Technology Metals are in structural short supply and will consistently outperform other commodities over the coming years.
Increasing demand
The world is in the first phase of exponential demand growth for electric vehicles and energy storage systems.
Limited supply
The scale and speed of demand growth from new technologies will put critical metals supply chains under severe stress. This scarcity will manifest along geopolitical fault lines.
Environmental impact
Growing consumer awareness of the environmental and social issues related to metal production means greater pressure on manufacturers to prove that their inputs are ethically sourced.
Battery metals
Lithium
Lithium’s lightness and high electrochemical potential makes it indispensable to the batteries that are revolutionising the modern world.

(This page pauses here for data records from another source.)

Crystal & Symmetry & Case & Method & Remark & Result \\
\hline
In2PbTe4 & No. 66 & (011) slab & ML-r2SCAN+rVV10 & - & VBM depth below vacuum 5.74 eV \\
TaIr/GaAs (110) stack & - & - & ML-r2SCAN with HSE06 band edges & this method failed a lab check & Schottky barrier Φn 0.50 eV \\
Zn2NF & Pna21 & - & ML-r²SCAN & without LO-TO splitting & ω_max(Γ) 783 cm^-1 \\
C5Ti5Zr & No. 12 & (101) slab & ML-r²SCAN & - & electron work function 3.79 eV \\
B2IrO6Y & No. 148 & neutral vacant O site (Va(O)), O-rich conditions & ML-r²SCAN & - & defect formation enthalpy ΔHf 5.36 eV \\
InGa5N4 & C2/m & (31-2) surface & ML-r²SCAN & - & electron work function 4.05 eV \\
K2O6PuYb2 & No. 19 & - & ML-HSE & - & predicted band gap Eg 3.58 eV \\
Bi2HgO2S2 & No. 166 & (0001) slab & ML-r2SCAN+D4 & - & VBM depth below vacuum 5.87 eV \\
I4/mmm TiAl3(001) on P-3m1 HfS2(0001) & - & - & ML-r2SCAN+rVV10 & this method failed a lab check & interface separation energy 1.24 J/m^2 \\
Al2BiSb & R3m & Zr on Sb's site & ML-DD-RSH-CAM & further charges may be stable & (0/+) donor level above the valence band 0.08 eV \\
film of tetragonal NbAs (001) on ε-GaSe (0001) & - & - & ML-r2SCAN+rVV10 & this method failed a lab check & interface separation energy 1.49 J/m^2 \\
PdPtTe4 & No. 10 & - & ML-HSE & - & predicted band gap Eg 0.00 eV \\
CsNaRu2O8 & P-3m1 & - & ML-r²SCAN & - & average electron effective mass 11.8 m0 \\
YPt2 on Si(111), with segregated Bi & - & - & ML-r2SCAN with HSE06 band edges & this method failed a lab check & Schottky barrier Φn 0.51 eV \\
B2O8Si2Sr & No. 2 & (2-10) slab & ML-r2SCAN+rVV10 & - & surface energy 0.92 J/m^2 \\
Ba2MoO5 & No. 62 & (112) slab & ML-r²SCAN & - & r2SCAN-calculated hydrogen adsorption energy ΔE_H -0.41 eV \\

# Approximate values from a learned model for known or invented materials (not first-principles results)

Task: estimate the ML-r2SCAN result for La3Ga4Al4 [Immm, No. 71].
Answer: estimated bandgap 0.00 eV

Task: estimate the ML-r2SCAN result for Ba2Ti8Ni3Pt [P-42_1m, No. 113].
Answer: estimated bandgap 0.00 eV

Task: estimate the ML-r2SCAN result for MgZr3Y4 [Pbcm].
Answer: estimated bandgap 0.00 eV

Task: estimate the ML-r2SCAN result for Li8PrNb2H21 [R3, No. 146] (remark: 4f levels left out).
Answer: estimated bandgap 2.93 eV

Task: estimate the ML-r2SCAN result for Hf4HC2Bi [P-6m2].
Answer: estimated bandgap 0.00 eV

Task: estimate the ML-r2SCAN result for CuAg2Au6 [C2/m, No. 12].
Answer: estimated bandgap 0.00 eV

Task: estimate the ML-r2SCAN result for RbCr(SeO3)2 [P1, No. 1].
Answer: estimated bandgap 2.73 eV

Task: estimate the ML-r2SCAN result for Ta3Al14Zn4Mo3 [P3m1, No. 156].
Answer: estimated bandgap 0.00 eV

Estimates from a network trained on simulations for materials that may not exist (not first-principles results)

1. Au(110)/1L α-In₂Se₃ (octahedral In down): ML-r2SCAN+rVV10 with HSE06 band edges (remark: this method failed a lab check) φ_Bn -0.49 eV
2. Au(100)/1L ZrS₂: ML-r2SCAN+rVV10 with HSE06 band edges (remark: this method failed a lab check) φ_Bn 0.36 eV
3. Re(0001)/1L MoSi₂N₄: ML-r2SCAN+rVV10 with HSE06 band edges (remark: this method failed a lab check) φ_Bn 0.29 eV
4. ZrSiTe/1L ZrS₂: ML-r2SCAN+rVV10 with HSE06 band edges (remark: this method failed a lab check) φ_Bn 0.29 eV
5. Bi(01-12)/1L PbI₂: ML-r2SCAN+rVV10 with HSE06 band edges (remark: this method failed a lab check) φ_Bn -0.09 eV
6. Ir(110)/1L GeSe: ML-r2SCAN+rVV10 with HSE06 band edges (remark: this method failed a lab check) φ_Bn 0.83 eV
7. monolayer PtSe2 on Au(111): ML-r2SCAN+rVV10 with HSE06 band edges (remark: this method failed a lab check) φ_Bn 0.80 eV
8. Cu(110)/1L BiOBr: ML-r2SCAN+rVV10 with HSE06 band edges (remark: this method failed a lab check) φ_Bn -0.58 eV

While the chemistry of lithium-ion batteries varies by use case, lithium is the key ingredient.
Nickel
Traditionally used to make stainless steel, huge new demand growth is being driven by its ability to give higher energy density in lithium-ion batteries, ensuring exceptional performance and greater range in electric vehicles. Higher nickel content relative to cobalt also offers a cost advantage to OEMs.
Cobalt
Cobalt is an essential ingredient in high-performance lithium-ion batteries, providing greater stability. Some low-range lithium-ion batteries are made without cobalt, but for consumer devices and long-range EVs, the inclusion of cobalt results in safer batteries.
Energy metals
Vanadium
Traditionally an essential strengthening agent for high-performance steel, a key area of demand growth is in vanadium redox flow batteries (VRFBs), an important alternative to lithium-ion batteries for energy storage systems. VRFBs have longer storage duration and lifespan, making them ideal for commercial scale operations alongside intermittent renewable energy sources.
Tin
Often the forgotten metal of the energy transition, tin is used as the solder in circuit boards. It is therefore the “glue” that underpins electronic technologies: the more the world automates and electrifies, the more tin we will need.
Rare Earths
Rare Earths comprise 17 elements critical for a wide range of high-tech applications. Most important are neodymium and praseodymium (known as NdPr), which are used to make high-powered permanent magnets for electric motors in EVs and energy-capturing systems (e.g. wind turbines).